Researchers captured a magnificent coronal mass ejection (CME) that blasted off the side of the Sun.
The event occurred on May 9, 2014; it was caught on tape by NASA's solar observatory, a NASA news release reported.
The CME is the first to be captured by the new Region Imaging Spectrograph (IRIS) that was launched in June of 2013. The craft caught the solar eruption, that blasted away from the Sun at a speed of 1.5 million miles per hour.
IRIS is devoted to capturing high-definition images of the Sun's lower levels.
IRIS decides where it will point on the face of the Sun about a day in advance, so catching a CME like this one takes careful planning and predictions.
"We focus in on active regions to try to see a flare or a CME," said Bart De Pontieu, the IRIS science lead at Lockheed Martin Solar & Astrophysics Laboratory in Palo Alto, California. "And then we wait and hope that we'll catch something. This is the first clear CME for IRIS so the team is very excited."
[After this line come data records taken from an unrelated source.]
SevenNet-l3i5 (machine-learned potential) gives Nb₂MoCo [P4/mmm, No. 123] a shear modulus (Hill average) of 23.96 GPa, a Young's modulus (Hill average) of 69.18 GPa, an elastic constant C11 of 230.6 GPa, an elastic constant C12 of 201.7 GPa, an elastic constant C13 of 186.5 GPa and an elastic constant C33 of 233.2 GPa.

Calculated properties

## fluorine-containing Σ = 13 (510)[001] symmetrical tilt boundary in body-centred cubic Mo, solute coverage 1.32 atoms/nm²
DFT-r2SCAN results
remark: this method missed its lab check
strongest-binding-site segregation energy, relative to the most stable site in bulk Mo (negative if bound): -2.95 eV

Simulation summary

r²SCAN+rVV10 run on (10-14) InSSc2 surface (R-3m) finished: electron work function = 3.46 eV
HSE06 hybrid DFT run on Cs2PtI4 (P4/mmm) finished: calculated smallest direct band-gap energy Eg,dir = 2.54 eV
r2SCAN meta-GGA run on (101) Br8GaTa surface (Cmcm) finished: γ_surf = 0.03 J/m2
r²SCAN+U+rVV10 run on Ca2O6 (C2/m) finished: atomic volume = 13.2 Å3/atom
HSE06 hybrid DFT run on CdGa4O7 (C2/c) finished: formation enthalpy = -1.83 eV/atom
r2SCAN meta-GGA run on Ba4HfO6 (R-3c) finished: magnetic moment per atom = 0.00 Bohr magnetons per atom
r2SCAN meta-GGA run on AlRb6Sb3 (P21/m) finished: bulk elastic modulus = 14 GPa
r2SCAN meta-GGA run on AsGd4Se3 (I4/mmm) finished: MFP below which phonons contribute 50% of κ_lat at 300 K (r²SCAN, BTE) = 343.0 nm, four-phonon scattering fraction for heat-carrying modes at 300 K from the Boltzmann transport equation with r2SCAN = 13.5 %
r²SCAN+rVV10 run on Y3CBi (Pm-3m) finished: crystal density = 6.89 g/cm3, formation energy ΔEcp relative to the most competing phases = 18 meV/atom, E_coh = 5.37 eV/atom, D(EF) = 0.57 per eV per atom
r2SCAN meta-GGA run on rutile-type palladium difluoride (P42/mnm) finished: maximum atomic magnetic moment μ_max = 1.33 μB, magnetization = 0.00 T, energy of the lowest non-ferromagnetic order relative to the ferromagnetic state = -121 meV per magnetic atom
r2SCAN meta-GGA run on P4Ru6Ti (P-6m2) finished: calculated band gap Eg = 0.00 eV
a thermal average over PBEsol's bands (fitted to HSE06's) run on ilmenite CdSnO3 (R-3), carriers: holes finished: conductivity effective mass of holes from the HSE06 band structure = 3.509 m_e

Calculated properties

[LDA] Ga3N2P (R3), Ga-site Sn (Sn_Ga) (next to 3 N and 1 P), 1 of 12 replaced: computed gap between filled and empty levels = 0.000 eV
[PBEsol] hexagonal InGaO3 (P63/mmc), Cu substituting for Ga, 1 in 6 (remark: doubtful: two programs disagree under PBEsol): computed gap between filled and empty levels = 0.780 eV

We ran DFT-LDA on monoclinic MgCd₂HgS₄ (Pm) ([001] axis strained uniaxially by -2.4%) and found that its E(ε) − E(0) is 1.939 meV per atom and its longitudinal stress in uniaxial tension (+) or compression (−) is -1.105 GPa.
When orthorhombic HfTiNbPd (Cmm2) is calculated with optPBE-vdW, the mean atomic volume is 17.9 A^3/atom.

Task: estimate the r2SCAN result for Eu2TiO4 in I4/mmm.
Answer: volume 13.3 Å³/atom

Task: estimate the vdW-DF3-opt2 result for Ti2CCl2 MXene.
Answer: volume 15.3 Å³/atom

Q: What does r2SCAN give for Ga3Y5 in P63/mcm?
A: The volume is 26.5 Å³/atom.
Experiment gives Ga3Y5 (P4/ncc) a volume of 25.85 Å³/atom (diffraction).

Q: What does PBEsol give for L12 Pt3Sc in Pm-3m?
A: The volume is 15.4 Å³/atom.
In the lab, Pt3Sc (Pm-3m) shows a volume of 15.50 Å³/atom (diffraction).

Task: estimate the HSE06 result for AgTl7S8O24F8 in Cm.
Answer: volume 17.3 Å³/atom

Task: estimate the r²SCAN+rVV10 result for MgFeC2O6 in R-3.
Answer: volume 9.3 Å³/atom

Task: estimate the r2SCAN result for AuZr in P4/mmm.
Answer: volume 19.7 Å³/atom

Task: estimate the HSE06 result for In2MgCu2S5 in Cm.
Answer: volume 21.8 Å³/atom

Q: What does r2SCAN give for Be32Se31S in P-43m?
A: The volume is 17.1 Å³/atom.

Task: estimate the r2SCAN result for quartz-type BAsO4.
Answer: volume 10.3 Å³/atom
In the lab, BAsO4 (P3121) shows a volume of 10.25 Å³/atom (diffraction).

Task: estimate the r²SCAN+rVV10 result for Zr2InTe4 in P-3m1.
Answer: volume 30.2 Å³/atom

Task: estimate the r2SCAN result for Ta53Sn in Pm-3m (no spin).
Answer: volume 18.1 Å³/atom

The image looks at material that is "30,000 kelvins at the base" of the CME.
"The line moving across the middle of the movie is the entrance slit for IRIS's spectrograph, an instrument that can split light into its many wavelengths - a technique that ultimately allows scientists to measure temperature, velocity and density of the solar material behind the slit," the news release reported.
The field of vision for the craft is a massive five Earth wide, even-and-a-half Earth tall view.
"Lockheed Martin Solar & Astrophysics Laboratory designed the IRIS Observatory and manages the mission. NASA's Ames Research Center in Moffett Field, California, provides mission operations and ground data systems. NASA's Goddard Space Flight Center in Greenbelt, Maryland, manages the Explorers Program for NASA's Science Mission Directorate in Washington, D.C," the news release reported.